[Given passage Boundary: Start]

On Thursday night, UNH took on No. 7 BU at the Whittemore Center in an attempt to sweep the three-game season series, but lost, 3-2. The Wildcats (11-2-2) went in as the top-ranked team in the nation, an honor they haven’t had since Jan. 29, 2007, where they were No. 1 for a week.

The loss ended UNH’s unbeaten streak at eight games (7-0-1).

DeSmith exited the contest with a 10-2-2 record, a 1.81 goals-against average, and .940 save percentage. He also has four shutouts, second in the nation.

“It’s exciting [to be No. 1], it’s an absolute honor,’’ said DeSmith. “Not many people get to play for a No. 1-ranked sports team. It’s just a real honor to be on the team.

“BC has been the No. 1 team for a really long time. It’s nice to unseat them even for a little bit.’’

UNH took 3 of a possible 4 points out West when it tied Colorado College and came from behind to beat Denver over Thanksgiving weekend. The Wildcats followed up with a two-game sweep against UMass-Lowell last weekend.

The trip out West, said DeSmith, “was a real momentum-booster for us. It allowed us to get 3 points out there and come back with confidence against UMass-Lowell.”

DeSmith said one reason for the success is the way the team plays defense, allowing just 1.10 goals per game in conference play.

“[The coaches] have really put together a defensive system that works for us, then everyone is buying into the system and what we’re trying to do, and obviously we have a lot of talented defensemen and the forwards are also buying into the system,” he said.

“I think it’s just a really great team effort defensively and that transitions to offense.’’

Personally, DeSmith wouldn’t say the puck is looking like a beach ball to him, but his confidence is at a high level.

“I’m seeing the puck very well,’’ he said. “I hope it continues, because it’s working. You obviously have to have confidence you can make the saves you need to make. But at the same time, I have so much confidence in my team.

“It’s not very often where I’ve had a team that is as good as this team and able to win as many games as this team has won. It’s just really special being able to go out there every game and know that we not only have a chance to win, but we have the talent to win every single game we play.

“It’s just a really special feeling. We definitely had confidence we had the talent to go places this year.’’

For Umile, it has been gratifying to see it all come together, but no one is satisfied.

“We’re happy where we’re at and, more importantly, we’re fighting for the top spot in Hockey East,’’ said Umile. “That’s what we’re focused on.’’

He was hopeful because of DeSmith’s development.

“I thought because of goaltending, and Casey played the second half last season and showed how good he could be, we competed pretty hard the second half and lost a lot of games by one goal,’’ said Umile. “We don’t give up many Grade-A chances.

“We have gotten some good offense off of playing solid defense. We have balanced scoring with good defense and that’s a good combination.’’

UNH wants to bring trophies back to its campus the same way Boston College and BU have over the last several years. DeSmith said they won’t settle for anything less.

[Given passage Boundary: End]

What needs to be done >>
Using the article on UNH hockey, answer these questions.
1. What was the final score of the Thursday night game against BU at the Whittemore Center?
2. Which team did UNH tie on its trip out West?
3. According to Umile, which half of last season did Casey play?

[Provided data Boundary: Start]

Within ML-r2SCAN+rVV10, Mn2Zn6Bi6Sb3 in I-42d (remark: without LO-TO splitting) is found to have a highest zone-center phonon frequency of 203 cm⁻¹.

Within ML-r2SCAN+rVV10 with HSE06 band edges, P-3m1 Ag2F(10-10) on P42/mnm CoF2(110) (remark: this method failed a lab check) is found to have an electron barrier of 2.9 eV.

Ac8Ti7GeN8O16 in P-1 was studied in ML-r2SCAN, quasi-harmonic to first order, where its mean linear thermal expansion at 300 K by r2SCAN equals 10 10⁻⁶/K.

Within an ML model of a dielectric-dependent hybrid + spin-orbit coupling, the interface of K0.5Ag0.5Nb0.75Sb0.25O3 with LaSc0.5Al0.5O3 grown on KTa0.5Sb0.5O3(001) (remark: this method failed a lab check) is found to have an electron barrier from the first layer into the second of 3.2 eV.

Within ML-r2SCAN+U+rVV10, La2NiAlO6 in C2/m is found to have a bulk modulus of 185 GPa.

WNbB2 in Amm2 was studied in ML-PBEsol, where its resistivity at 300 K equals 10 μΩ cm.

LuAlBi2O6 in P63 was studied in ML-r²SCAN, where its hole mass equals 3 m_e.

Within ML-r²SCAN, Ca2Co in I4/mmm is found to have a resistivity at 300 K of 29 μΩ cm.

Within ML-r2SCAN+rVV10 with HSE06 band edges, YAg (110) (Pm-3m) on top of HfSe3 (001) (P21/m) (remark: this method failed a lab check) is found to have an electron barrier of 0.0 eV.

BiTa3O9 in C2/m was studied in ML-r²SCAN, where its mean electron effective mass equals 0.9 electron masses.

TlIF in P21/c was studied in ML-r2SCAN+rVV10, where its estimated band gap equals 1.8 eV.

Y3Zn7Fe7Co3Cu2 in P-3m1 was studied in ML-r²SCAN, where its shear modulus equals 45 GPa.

[Provided data Boundary: End]

Answer to this task >>
1. The final score was 3-2, with UNH losing.
2. UNH tied Colorado College.
3. Casey played the second half.